Notice that I used the time command to time how long it took to run the command. The results were:

real    0m7.675s
user   0m29.074s
sys     0m1.002s

This looks to be pretty fast for compressing 358MB of data (on an SSD).

The next step is to mount the SquashFS image as you would any other filesystem. Out of the box, root needs to do this because the user does not have access to the mount command.

$ mount -t squashfs /home/laytonjb/squashfs/20170502.sqsh /home/laytonjb/20170502_new -o loop
$ mount
/home/laytonjb/squashfs/20170502.sqsh on /home/laytonjb/20170502_new type squashfs (ro,relatime,seclabel)

It all looks good. Now to look at /home/laytonjb/20170502_new to make sure everything is there and permissions are as expected:

$ ls -lsat
  830 -rw-r--r--.  1 laytonjb laytonjb   848854 Jun 10 13:58 mesos.pdf
  535 -rw-r--r--.  1 laytonjb laytonjb   546505 Jun 10 13:58 Martins2003CSD.pdf
 8803 -rw-r--r--.  1 laytonjb laytonjb  9013307 Jun 10 13:58 Hwang2012c.pdf

I can look at the files, and they are owned by me.

Optimization Study

The two major options you are likely to use are -comp [comp] and -b [bsize]. The first option allows you to specify the compression algorithm used (from the current options listed earlier). The second option allows you to control the block size (from the default of 128KiB to the maximum of 1MiB). Larger block sizes can help improve the amount of compression.
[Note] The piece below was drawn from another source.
We ran DFT-PBEsol on Pd4ZnAl (100) (Pmn2_1, No. 31) (6.1 Å film) and found that its surface energy is 1.75 J/m2. When CO2 (0001) (P3_221, No. 154) (6.1 Å film) is calculated with PET-MAD-S 1.6 (machine-learned potential), the surface energy is -0.88 J/m2. We ran DFT-PBE on Co4HfZrSi4 (010) (C2/m, No. 12) (3.7 Å film) and found that its surface energy is 2.33 J/m2. We ran rigid-ion Morse (force field) on ZnO (100) (P4_2/mnm, No. 136) (5.5 Å film) and found that its surface energy is 0.94 J/m2. We ran DFT-PBE on MgAg (10-10) (R-3m, No. 166) (5.2 Å film) (remark: doubtful: it includes the strain energy of another functional's geometry) and found that its surface energy is 0.74 J/m2. When S (11-20) (Pm-3m, No. 221) (5.3 Å film) is calculated with PET-OMAD-S (machine-learned potential), the surface energy is 0.02 J/m2. We ran DFT-PBEsol on NbIrSi (010) (Pnma, No. 62) (7.6 Å film) and found that its surface energy is 3.15 J/m2. We ran DFT (r2SCAN) on BaSn5 (11-20) (P6/mmm, No. 191) (10.7 Å film) and found that its surface energy is 0.37 J/m2. We ran BLYP on ScBN2 (100) (C2/m, No. 12) (10.1 Å film) (remark: doubtful: it includes the strain energy of another functional's geometry) and found that its surface energy is 1.26 J/m2. When TlVO3 (010) (Pbcm, No. 57) (16.4 Å film) is calculated with DFT-PBEsol, the surface energy is 0.23 J/m2. We ran DFT (LDA) on CuSn4 (110) (Ccce, No. 68) (5.6 Å film) (remark: doubtful: it includes the strain energy of another functional's geometry) and found that its surface energy is 0.55 J/m2. We ran DFT-PBEsol on CoNiGeSi (001) (P2_1, No. 4) (9.1 Å film) and found that its surface energy is 1.27 J/m2. When TaSiC2 (11-20) (R3m, No. 160) (9.6 Å film) is calculated with DFT-PBE (remark: doubtful: it includes the strain energy of another functional's geometry), the surface energy is 1.85 J/m2. We ran DFT (r2SCAN) on FeB-type MnB (001) (Pnma, No. 62) (4.1 Å film) (remark: doubtful: it includes the strain energy of another functional's geometry) and found that its surface energy is 3.40 J/m2. We ran DFT-PBE on PbSnSSe (11-20) (R3m, No. 160) (6.4 Å film) and found that its surface energy is 0.35 J/m2. We ran PW91 on PtPd2 (001) (I4/mmm, No. 139) (5.9 Å film) (remark: doubtful: it includes the strain energy of another functional's geometry) and found that its surface energy is 1.56 J/m2. We ran PET-MAD-S 1.6 (machine-learned potential) on vacancy-ordered double perovskite Rb2SnBr6 (111) (12.7 Å film) and found that its surface energy is 0.08 J/m2. When TaW5 (100) (P2/m, No. 10) (5.5 Å film) is calculated with EAM (force field), the surface energy is 3.17 J/m2. We ran DFT (r2SCAN) on the (11-20) surface of CdZnSe2 (P3m1) (8.3 Å film) and found that its surface energy is 0.29 J/m2. When cristobalite SiO2 (001) (P4_12_12, No. 92) (7.0 Å film) is calculated with DFT-PBEsol, the surface energy is 2.04 J/m2. In experiments on SiO2 (amorphous), the mean surface energy is 0.26 J/m² (296 K, total surface energy (enthalpy), heat of solution). We ran DFT-PBE on LaNi2SnSi (100) (I4mm, No. 107) (8.5 Å film) and found that its surface energy is 1.14 J/m2. We ran CHGNet 0.3.0 (machine-learned potential) on the (110) surface of gamma-CuBr (F-43m) (8.1 Å film) (remark: doubtful: this method may have relaxed the cell to another structure than the given one) and found that its surface energy is 0.01 J/m2. We ran DFT-PBE on HfZr3 (0001) (P6_3/mmc, No. 194) (10.2 Å film) (remark: doubtful: it includes the strain energy of another functional's geometry) and found that its surface energy is 1.71 J/m2. When the (11-20) surface of Ga4P2AsSb (R3m) (8.1 Å film) is calculated with MACE-MPA-0 (machine-learned potential), the surface energy is 0.50 J/m2. When χ-WCo3 (0001) (8.1 Å film) is calculated with DFT-PBEsol, the surface energy is 3.15 J/m2. When the (100) surface of ZrO2 (P42/nmc) (7.2 Å film) is calculated with PW91 (remark: doubtful: it includes the strain energy of another functional's geometry), the surface energy is 1.02 J/m2. Experimentally, ZrO2 (tetragonal, P42/nmc) has a mean surface energy of 0.9 J/m² (powder, nanostructure, surface enthalpy, nanocrystalline, area from XRD crystallite size, oxide melt solution calorimetry). We ran EAM (force field) on body-centered cubic Au (111) (8.6 Å film) and found that its surface energy is 1.50 J/m2. In experiments on Au (fcc, Fm-3m), the mean surface energy is 1.4 J/m² (solid surface tension). When NbReSi4 (100) (C2/m, No. 12) (11.9 Å film) is calculated with DFT-PBEsol (remark: doubtful: it includes the strain energy of another functional's geometry), the surface energy is 2.39 J/m2. When the (100) surface of Zr3Ga2 (P4/mbm) (3.7 Å film) is calculated with PET-OMat-S (machine-learned potential), the surface energy is 1.94 J/m2. We ran DFT (r2SCAN) on FeNiB2 (010) (Pmc2_1, No. 26) (3.9 Å film) (remark: doubtful: it includes the strain energy of another functional's geometry) and found that its surface energy is 2.87 J/m2. When alpha-LiGaO2 (11-20) (5.8 Å film) is calculated with MACE-MPA-0 (machine-learned potential), the surface energy is 1.39 J/m2. We ran SevenNet-0 (machine-learned potential) on CoCu (11-20) (R-3m, No. 166) (5.0 Å film) and found that its surface energy is 2.03 J/m2.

The simple command that uses the lzma compression and a 1MiB block size would be:

$ mksquashfs /home/laytonjb/20170502 /home/laytonjb/squashfs/20170502.sqsh -comp lzma -b 1048576

The directory I’ve used in the examples is full of PDF and ZIP files. I didn’t expect it to compress too much, but I did get some compression. As an experiment, I tried all four compression techniques with the default block size, 128KiB, and the maximum block size, 1MiB. The results are shown in the table.

Compression Technique Block Size User Time Compression
gzip 128KiB 00:29.074 91.53%
lzo 128KiB 01:36.262 92.31%
xz 128KiB 03:14.064 90.49%
lzma 128KiB 03:10.494 90.48%
gzip 1MiB 00:31.050 91.35%
lzo 1MiB 01:47.967 92.08%
xz 1MiB 03:47.730 88.71%
lzma 1MiB 03:44.004 88.78%

Pretty obviously, the fastest compression technique is gzipwith little difference in the user time it took for either block size (two-second difference, or a little less than 10%). The large block size did give a very tiny bit of extra compression.

The xz and lzma algorithms result in the most compression and take the longest – much longer than gzip – but even for the default block size, they can compress the data by about 10%. Using the largest block size, they can get a little more compression: a little over 11%.

You might scoff at 10%, but remember that the files are binary. If you have 100TB of data, 10% is 1TB. Not too bad. If you have 1PB, then 10% is 100TB, which is quite a bit of space.